Beet the Heat
I had dinner at Salt in Boulder on Saturday. The food was excellent — but again, truly the experience was made by the service. The bartenders in the downstairs cellar bar were hilariously sweet. The waitress at our patio dinner table was exceptional. The food was pretty good.
High: chilled yellow beet soup
Low: bone marrow. Two words: NEVER AGAIN. I would love to describe exactly what this mouthful of gelatinous goo tasted like, but I’ll let you imagine.
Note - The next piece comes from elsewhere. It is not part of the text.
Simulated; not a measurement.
{"formula": "Sr2PtCu", "space_group": "R3m", "property": "one free layer's structure and bands, and the energy to peel it off the crystal", "method": {"name": "r²SCAN+rVV10", "program": "dft", "known_error": "Layers with moments or a Hubbard U are all but untested against measurement, and in our tests of r²SCAN+rVV10 on others its exfoliation energies lay within the wide scatter of measurements for three crystals and 35% under the one measurement for a fourth, and of gapless layers only graphene has been compared, whose work function it put 0.3 eV too low."}, "notes": ["The layer's values leave out spin–orbit coupling.", "r²SCAN can give a metal moments that the real one lacks, so the layer's may be false, and so may the bands that it has with them.", "The layer was relaxed with about 14 Å of vacuum between its images, keeping its symmetry, and wasn't tested for distortions or unstable vibrations. Its cell is converged to about 0.3% by its stress, with any steps made between relaxations in fixed cells.", "The space group and the ground state are the bulk crystal's, as are the sizes of the errors in the later notes, though their warnings about the method hold for the layer too."], "caution": "Some of these results are doubtful; see the notes after them.", "structure": {"free_layer": {"layer_group_in_its_standard_setting": "p-6m2", "cell": {"a": 4.372, "b": 4.372, "gamma": 120.0}, "columns": ["element", "x", "y", "height_Å"], "atoms": [["Sr", 0.0, 0.0, -1.883], ["Sr", 0.0, 0.0, 1.883], ["Pt", 0.3333, 0.6667, 0.0], ["Cu", 0.6667, 0.3333, 0.0]], "relaxed_in": "r²SCAN+rVV10"}, "bulk_crystal": {"cell": {"a": 4.34, "c": 23.147}, "sites": [["Sr", "3a", 0, 0, 0], ["Sr", "3a", 0, 0, 0.1671], ["Pt", "3a", 0, 0, 0.4166], ["Cu", "3a", 0, 0, 0.7504]], "relaxed_in": "r²SCAN+rVV10", "starting_structure": "a calculated one from the Alexandria database"}}, "values": {"exfoliation_energy_meV_per_Å2": 41.5, "exfoliation_energy_meV_per_atom": 169, "layer_band_gap_eV": 0.0, "layer_states_at_fermi_level_per_eV_per_atom": 0.54, "layer_work_function_eV": 2.87, "layer_magnetic_order": "ferromagnetic", "layer_net_moment_μB_per_formula_unit": 0.39, "layer_thickness_between_outermost_nuclei_Å": 3.77, "layer_strain_when_freed_percent": 0.7, "layer_spacing_in_the_crystal_Å": 7.72, "shortest_contact_between_layers_Å": 4.59}, "ground_state": {"method": "r²SCAN+rVV10", "program": "dft", "energy_above_hull_meV_per_atom": 36, "magnetic_order": "none"}, "notes_on_the_results": {"notes": ["Those differ slightly, which adds to the error of any difference between the runs, and can by itself fail a check.", "Unlike the crystal, the free layer has moments, from a start with parallel spins, which alone was tried.", "The shortest contact between the crystal's layers is Sr–Sr, which may be partly a chemical bond, unlike those in the van der Waals crystals of our tests.", "The remaining notes are on the crystal's structure and ground state.", "Another structure of this formula, one from OQMD in space group P2_1/m, lies 30 meV per atom below the crystal."]}, "run_times": {"this_property": ["r²SCAN+rVV10 single point (4 atoms, 1,521 k-points): 83 s on 4 vCPUs (Intel Xeon).", "r²SCAN+rVV10 single point (4 atoms, 1,521 k-points): 24 s on 16 vCPUs (AMD EPYC).", "r²SCAN+rVV10 single point, 4 runs (4 atoms, 169 k-points, cell with vacuum): from 35 s to 98 s (spin-polarised) on 4 vCPUs (Intel Xeon), summing to 4.8 min.", "r²SCAN+rVV10 relaxation in a fixed cell, 3 runs (4 atoms, 169 k-points, spin-polarised, cell with vacuum, 4 steps): 51 to 67 s each on 16 vCPUs, summing to 2.8 min.", "r²SCAN+rVV10 single point with band energies (4 atoms, 169 k-points, bands at 90 k-points, spin-polarised, cell with vacuum): 27 s on 16 vCPUs (AMD EPYC).", "Together these used 84 vCPU-minutes."]}}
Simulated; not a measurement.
{"formula": "SrRhPF", "space_group": "P4/nmm", "property": "Bader charges", "method": {"name": "r²SCAN, with Bader's analysis of the density", "program": "our DFT code", "known_error": "In our tests on over 100 crystals, our DFT code's and VASP's mean charges of an element differed by 0.01 e in the median, and by about 0.3 e at most, in perchlorates, where our DFT code's match a calculation with all the electrons."}, "notes": ["A Bader charge is not an oxidation state: in a salt it's usually smaller, and in an alloy it also counts how the atoms share the space.", "Our own script averages the atoms' charges, and gives any maximum of the density on a bond between two like atoms of a non-metal or metalloid to those atoms.", "Electrons between the atoms, as in an electride, count as an atom's unless the density has a maximum there."], "caution": "The crystal's structure or ground state is in some doubt; see the notes after the results.", "values": {"mean_charges_e": {"Sr": 1.6, "Rh": -0.23, "P": -0.51, "F": -0.86}, "mean_basin_volumes_Å3": {"Sr": 17.0, "Rh": 17.5, "P": 21.5, "F": 14.1}}, "structure": {"origin_choice": 2, "cell": {"a": 4.033, "c": 8.614}, "sites": [["Sr", "2c", 0.25, 0.25, 0.3354], ["Rh", "2a", 0.75, 0.25, 0], ["P", "2c", 0.25, 0.25, 0.8598], ["F", "2b", 0.75, 0.25, 0.5]], "relaxed_in": "r²SCAN", "starting_structure": "a calculated one from the Alexandria database"}, "ground_state": {"method": "r²SCAN", "program": "our DFT code", "energy_above_hull_meV_per_atom": 7, "magnetic_order": "ferromagnetic", "kind_of_order_is_decided_in_this_method": false}, "notes_on_the_results": {"notes": ["The remaining notes are on the crystal's structure and ground state.", "The magnetic order is undecided, since the lowest states are too close to rank with confidence. DFT often gives a metal weak moments that the real one lacks, so this one's may not be real."]}, "run_times": {"this_property": ["Our DFT code, r²SCAN single point with Bader charges (8 atoms, 576 k-points, spin-polarised): 53 s on 4 vCPUs (AMD EPYC)."]}}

I can’t believe for all the culinary hype this — THIS — is what marrow tastes like.
The soup was actually so good, we tried to recreate it at home the next night, along with a fancy salt encrusted roasted rainbow trout. (A gift from my lovely neighbor/fisherman Clyde.)
Chilled Beet Soup:
5-6 golden beets
2 tablespoons olive oil
dash of tumeric
dash of garlic salt
dash of pepper
Cup of chicken stock
Cup of cream or full fat plain yogurt
sprig of dill for garnish
Dice beets (and peel! We did not do this and the soup was bitter.), drizzle with oil. Roast at 350 for 60 minutes. Place in blender with stock. Pulse until smooth. Mix in desired amount of cream and top with dill. Chill until ready to be served.
Salt Encrusted Rainbow Trout:
One trout, cleaned
3 cups kosher salt, mixed with 3 egg whites
Stuff cavity of fish with desired spices (we used thyme and dill). Lather fish with salt/egg mixture. (More on that method here.) Roast at 400 for 30 minutes. Salt layer will crack off leaving a delightfully moist fish.
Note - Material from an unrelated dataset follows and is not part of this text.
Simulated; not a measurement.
{"formula": "NaLiOsBr6", "space_group": "P-31c", "property": "relaxed structure and formation energy", "method": {"name": "r²SCAN+rVV10", "program": "dft"}, "notes": ["A learned potential took the relaxation's first steps, and DFT finished it. No distortion of lower symmetry was looked for, except any that an order of spins or orbitals brings, so the crystal may be unstable against one.", "The values with spin–orbit coupling rest on a further run, with no atom moved and the spins started along c. All the others leave it out.", "The hull is built from a list of measured and predicted phases of these elements, in the same method. Most of those were relaxed by a learned potential and then loosely by DFT, which in a few left the potential's cell as it was.", "In our tests the cohesive energies of 22 transition metals missed by 0.4 eV per atom on average, and a compound carries its elements' errors in proportion.", "The formation energy is relative to bcc Na, bcc Li, hcp Os and solid Br₂.", "Our list of phases has no other structure of this formula, so none was compared.", "Its gap is called direct or indirect in the zone of the magnetic cell, which is twice as large as the crystal's primitive cell and folds its bands.", "Without a U, the gap in r²SCAN+rVV10 of a compound with moments on an open d shell can be several times too narrow.", "The magnetic orders were compared without spin–orbit coupling, which is strong on Os, and can change which is lowest.", "r²SCAN+rVV10 can choose the wrong magnetic order, or give one to a crystal that really has none."], "caution": "Some of these results are doubtful; see the notes after them.", "structure": {"cell": {"a": 6.665, "c": 12.398}, "sites": [["Na", "2b", 0, 0, 0], ["Li", "2c", "1/3", "2/3", 0.25], ["Os", "2d", "2/3", "1/3", 0.25], ["Br", "12i", 0.0206, 0.3695, 0.6339]], "relaxed_in": "r²SCAN+rVV10", "before_relaxation": {"source": "a calculated one from the Alexandria database", "space_group": "P-31c", "cell": {"a": 6.794, "c": 12.851}, "sites": [["Na", "2b", 0, 0, 0], ["Li", "2c", "1/3", "2/3", 0.25], ["Os", "2d", "2/3", "1/3", 0.25], ["Br", "12i", 0.0231, 0.3739, 0.6376]]}}, "values": {"formation_energy_eV_per_atom": -0.875, "energy_above_hull_meV_per_atom": 32, "cohesive_energy_eV_per_atom": 3.12, "band_gap_eV": 0.33, "gap_is_direct": true, "least_direct_gap_eV": 0.33, "density_g_per_cm3": 4.87, "volume_Å3_per_atom": 26.5, "magnetic_order": "antiferromagnetic", "kind_of_order_is_decided_in_this_method": true, "net_moment_μB_per_formula_unit": 0.0, "formation_energy_with_spin_orbit_eV_per_atom": -0.883, "band_gap_with_spin_orbit_eV": 0.37, "dimensions_of_bonding": 3, "is_polar": false, "nearest_neighbours_Å": {"Os–Br": 2.49, "Li–Br": 2.67, "Na–Br": 2.92}, "neighbours": {"Na": "6 Br at 2.92 Å [NaBr₆ octahedron]", "Li": "6 Br at 2.67 Å [LiBr₆ octahedron, angles 80 to 94°]", "Os": "6 Br at 2.49 Å [OsBr₆ octahedron]", "Br": "1 Os at 2.49 Å, 1 Li at 2.67 Å and 1 Na at 2.92 Å"}, "shortest_distances_of_other_pairs_Å": {"Li–Os": 3.85}, "lowest_mixture_of_other_formulas": [{"formula": "OsBr4", "space_group": "Cmmm", "share_of_atoms": 0.556, "formation_energy_eV_per_atom": -0.218, "structure_is_by_analogy": true}, {"formula": "LiBr", "space_group": "Fm-3m", "share_of_atoms": 0.222, "formation_energy_eV_per_atom": -1.736, "structure_is_from": "the Materials Project"}, {"formula": "NaBr", "space_group": "Fm-3m", "share_of_atoms": 0.222, "formation_energy_eV_per_atom": -1.8, "structure_is_from": "the Materials Project"}], "energy_above_that_mixture_meV_per_atom": 32}, "notes_on_the_results": {"notes": ["Through its 6 Br, Na shares corners with 6 Li and 6 Os. Through its 6 Br, Li shares edges with 3 Os, and corners with 6 Na. Through its 6 Br, Os shares edges with 3 Li, and corners with 6 Na.", "In its magnetic order, a distortion strains the crystal by up to 0.3% and shifts atoms by up to 0.02 Å, which is averaged out in the structure that is given.", "Spin–orbit coupling changes the gap by at most a third, and on average narrows the direct gaps by under a third of the least one, so the bands are taken not to be inverted by it. Its band edges weren't searched for again with spin–orbit coupling, so its gap with that may be too wide.", "By the formula's charges, its Os has four 5d electrons, and in an octahedron spin–orbit coupling usually leaves such an ion with no moment (J = 0). So the real crystal may well have no moments on Os, and no order of them. In our tests K₂OsBr₆ and Ba₂YIrO₆ kept their moments even with the coupling, though both are really non-magnetic (Warzanowski et al., doi:10.1103/PhysRevB.108.125120, 2023; and Hammerath et al., arXiv:1707.06027, 2017)."], "on_the_method": {"known_error": "On compounds with a large volume per atom in our tests, it missed measured formation enthalpies by 0.06 eV per atom and volumes by 1.7% on average. Its competing phases and elements may have used any of our builds. Put on one zero, their energies agreed within 0.13 meV per atom in nine of ten, but about one magnetic run in fifty ended in another state."}}, "run_times": {"relaxation_and_ground_state": ["The learned potential PET-MAD, first guess at the structure, which DFT may not use (18 atoms): 12 s on 4 vCPUs (AMD EPYC).", "r²SCAN+rVV10 single point, 2 runs (18 atoms): 19 s (75 k-points, light settings) and 27 s (32 k-points, spin-polarised) on 4 vCPUs (Intel Xeon).", "r²SCAN+rVV10 single point, 17 runs (spin-polarised): from 3 s (18 atoms, 48 k-points, light settings) to 88 s (36 atoms, 48 k-points, light settings) on 16 vCPUs, summing to 9.8 min.", "r²SCAN+rVV10 relaxation, 8 runs (spin-polarised): from 22 s (18 atoms, 108 k-points, 6 steps) to 5.0 min (36 atoms, 24 k-points, 6 steps) on 16 vCPUs (Intel Xeon), summing to 17 min.", "r²SCAN+rVV10 single point with band energies, 3 runs (36 atoms, spin-polarised): from 47 s (16 k-points, bands at 12 k-points) to 2.1 min (54 k-points, bands at 68 k-points) on 16 vCPUs (Intel Xeon), summing to 4.0 min.", "r²SCAN+rVV10+SOC single point with band energies (36 atoms, 16 k-points, bands at 12 k-points): 4.2 min on 16 vCPUs (Intel Xeon).", "Together these used 9.3 vCPU-hours."]}}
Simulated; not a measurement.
{"formula": "UNi2Sn", "space_group": "Fm-3m", "property": "magnetic ordering temperature, exchange couplings and magnons", "method": {"name": "r²SCAN linear response, with a classical Monte Carlo", "program": "The DFT code and UppASD 6.0.2"}, "notes": ["The spins are turned slightly, with all the electrons free to relax, and the energy is mapped on E = −Σ J e·e over pairs of unit vectors, so a positive J favours parallel spins.", "The response is on a k-mesh of 864 points, with 92 empty bands and a smearing of 0.1 eV.", "The Curie–Weiss temperature is much rougher than an ordering temperature, and can have the wrong sign where couplings compete.", "The remaining notes are on the crystal's structure and ground state.", "A partly filled 5f shell has several states in r²SCAN, and a calculation can end in one that is up to 0.1 eV per atom above the lowest, with another gap and another ranking of the magnetic orders. In our tests, r²SCAN's volumes for metals with moments on uranium ran from 4% too small to 7% too large.", "DFT can miss strong correlation in the 5f bands of uranium, so the real states at the Fermi level may be quite different.", "r²SCAN can give a metal moments that are too large, or that the real one lacks, and can choose the wrong order."], "caution": "Some of these results are doubtful; see the notes after them.", "values": {"neel_temperature_K": null}, "structure": {"cell": {"a": 6.486}, "sites": [["U", "4a", 0, 0, 0], ["Ni", "8c", 0.25, 0.25, 0.25], ["Sn", "4b", 0.5, 0.5, 0.5]], "relaxed_in": "r²SCAN", "starting_structure": "a measured one from the Crystallography Open Database"}, "ground_state": {"method": "r²SCAN", "program": "dft", "energy_above_hull_meV_per_atom": 49, "magnetic_order": "antiferromagnetic"}, "notes_on_the_results": {"notes": ["Because of the f moments of U, none of the figures below is given as a value.", "In this calculation it is a metal. Its spins are U 1.72 μB, with what they induce around them. Spin–orbit coupling is left out, and the functional describes the f moments of U badly, so what follows may be far from the truth.", "The chief couplings in meV, each with the first atom's number of such neighbours and how their spins lie: U–U −6.67 (8 at 4.59 Å, opposed), +3.51 (4 at 4.59 Å, parallel), −2.62 (4 at 6.49 Å, parallel), +0.14 (2 at 6.49 Å, parallel), −1.62 (8 at 7.94 Å, parallel), −1.02 (16 at 7.94 Å, opposed).", "All of one atom's couplings add up to: U +62.3 meV. In such a sum each counts as positive where it favours this order. The model fades them out between 7 and 14 Å, and each sum is of the faded ones, though the chief couplings are given whole. Pairs that the crystal's symmetry relates have different couplings in this order, which no Heisenberg model on a rigid lattice would give. One cause may be that the order strains the cell, so that the pairs' lengths differ from those listed by up to 0.09 Å. The couplings are therefore averaged for all but the magnons, and then add up to: U +13.0 meV. In the model, parallel spins lie 43 meV per spin above this order, with the structure held.", "Cooled in UppASD, the model ends in a spiral or canted state, 0.30 meV per spin below this order. That gain is 4.4% of the cooled state's energy. In that state the U–U pairs at 4.59 Å that are opposed in this order have a mean cosine of −0.87, and the U–U pairs at 7.94 Å that are parallel in this order have a mean cosine of +0.50.", "In a classical Monte Carlo (UppASD) the cooled state orders at 30 K, against 53 K in mean field. That state isn't the collinear order that was calculated. The order's stiffness depends on distant couplings, which fade out of the model between 7 and 14 Å, so the Monte Carlo's figure is rough. The Curie–Weiss temperature is −283 K.", "The remaining notes are on the crystal's structure and ground state.", "The ground state's moments on uranium are the spins alone, without the orbital moments that spin–orbit coupling brings. The real moments on uranium, and their order, may be quite different, and in many such metals they vanish.", "In its magnetic order, a distortion strains the crystal by up to 1.4%, which is averaged out in the structure that is given."]}, "run_times": {"this_property": ["r²SCAN single point (8 atoms, 100 k-points, spin-polarised, light settings): 29 s on 4 vCPUs (AMD EPYC).", "r²SCAN single point with exchange couplings (8 atoms, 864 k-points, spin-polarised): 15 min on 16 vCPUs (AMD EPYC).", "UppASD, classical Heisenberg Monte Carlo temperature scan with the model's ground state and spin waves (2 spins and 176 couplings per cell, supercells of some thousands of spins): 2.1 min on 16 vCPUs (Intel Xeon).", "Together these used 4.5 vCPU-hours."]}}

A delightfully earthy and cool dinner to sip and enjoy on the patio on a warm, summer night.* (Nelson loved the fish most.)
*to be noted, 5-6 beets makes a LOT of soup and this isn’t so good the next day. If cooking for 2, use 3 beets and cut the time back to 30 minutes of roasting.
** also to be noted, gardens love macerated fish heads and guts if you can bring yourself to run them through the blender with some warm water. This might attract other animals, however.